Because the truth is not harmonious. The nitty gritty reality is that nature doesn't give a hoot for my vegetarian ideals and life and death in the natural world goes on around me each day in a web of struggle and conflict.
I will sit with these questions until I think I can live with the answers. Inside me grows a deeper, reverent respect for animals - in their living and in their dying to give life (sustenance) to others - the conviction that they deserve to be treated well in life and owed a swift, compassionate death if food is their end. In respect, don't we owe that to them? Philosopher Jeremy Bentham once articulated, "The question is not, Can they reason? nor, Can they talk? but, Can they suffer?" And, as one professor and farmer, George Wallace, soberly reflects, "If elk would scream, the woods would have fewer hunters." Animals can indeed suffer. That doesn't mean we shouldn't kill for food; but it does necessitate respect, careful calculation and compassion in the taking of their lives.

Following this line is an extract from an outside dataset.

PBE gives TaMoPt₄Si₆ [Pm] a unit cell dimension a of 5.532 Å, a lattice constant b of 3.554 Å, a length of lattice vector c of 9.291 Å, a D_calc of 11.14 g cm⁻³, a mean nearest-neighbour distance of 2.462 Å and a cell angle beta (conventional cell) of 90.14 deg. PBE gives Ba2TiCrO6 [P4/mmm] a mean atomic volume of 13 Å³ per atom. HSE06@PBE gives a two-dimensional crystal of Cd₂ZnCl₆ a calculated Eg^dir of 5.309 eV. PBEsol gives Ni₂CuSn [R3m] a D(E) averaged from about 0.2 eV below to about 0.2 eV above EF of 0.488 states/eV per atom. PET-MAD-S 1.6 (machine-learned potential) predicts that La₄O₃S₃ [P2/m] (under an applied pressure of 6 GPa) has a mean atomic volume of 20 Å³ per atom. PBEsol predicts that a sheet of HfZrS2Se2 has an IP of 5.8 eV. PBEsol predicts that HfVCSi [R3m] (at 5 GPa) has a mean atomic volume of 13 Å³ per atom. LDA gives OsSi [Pm-3m] (remark: without LO-TO splitting) a highest optical phonon frequency at Γ of 246 cm⁻¹. HSEsol predicts that HfSn₂GeO₈ [Cm] has a calculated Eg^dir of 3.869 eV. PBEsol predicts that HfC [P6₃/mmc] (relaxed from the NiAs structure type) has a D(E) averaged from about 0.2 eV below to about 0.2 eV above EF of 0.230 states/eV per atom, an average Fermi velocity of 4.817 10⁵ m/s, a GH of 140.5 GPa, a Hill-averaged Young's modulus of 349.6 GPa, a total energy with respect to the NaCl-type structure of 559.3 meV per atom and a ν_VRH of 0.244. In the lab, HfC (Fm-3m) shows a shear modulus of 193 GPa (polycrystal, 298 K, C/Hf 0.967, adjusted to zero porosity) and a Young's modulus of 461 GPa (room-temperature experiment of Brown et al. 1966). In the lab, HfC (rock salt, Fm-3m) shows a Poisson's ratio of 0.17. rSCAN predicts that Mg₂TlGa [F4̄3m] has a D(E) averaged from about 0.2 eV below to about 0.2 eV above EF of 0.379 states/eV per atom. optB88-vdW gives SnSi₂O₆ [C222] a mean atomic volume of 16 Å³ per atom. r²SCAN+D3(BJ) gives ordered W₀.₅Mo₀.₅SSe [P3m1] a unit cell dimension a of 3.233 Å, a length of lattice vector c of 12.67 Å, a D_calc of 7.262 g cm⁻³ and a mean nearest-neighbour distance of 2.447 Å. SevenNet-l3i5 (machine-learned potential) predicts that Sn₂Ge₅Se₇ [C2/m] has a lowest zone-centre optic mode frequency (negative when imaginary) of -73.31 cm⁻¹. PBE predicts that LiOH [R3m] has a calculated Eg^dir of 4.630 eV. PBE predicts that antiperovskite Cr₃PtN (biaxial ε∥ = +2.4%, (111) plane) has a mean atomic volume of 12 Å³ per atom.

And now, more palpable than the question of what I eat (carnivore vs. vegetarian) is the question of how the food gets to my plate. Tovar Cerulli writes in his book of this shift in his thinking, from devoted vegan to mindful carnivore: "The question now wasn't whether my eating inflicted harm, but what kind of harm." A part of me feels that, if I cannot look an animal in the eyes and kill it myself, I don't deserve to eat meat. The reality is, I couldn't stomach it. Not the killing, but more so, not the gutting or the cleaning. What I aim for, then, is a mindfulness if I choose to eat the flesh of animals and a thankfulness for that life, which informs my purchases and choices of food and where my money lends support.
Eating, it turns out, is no simple affair.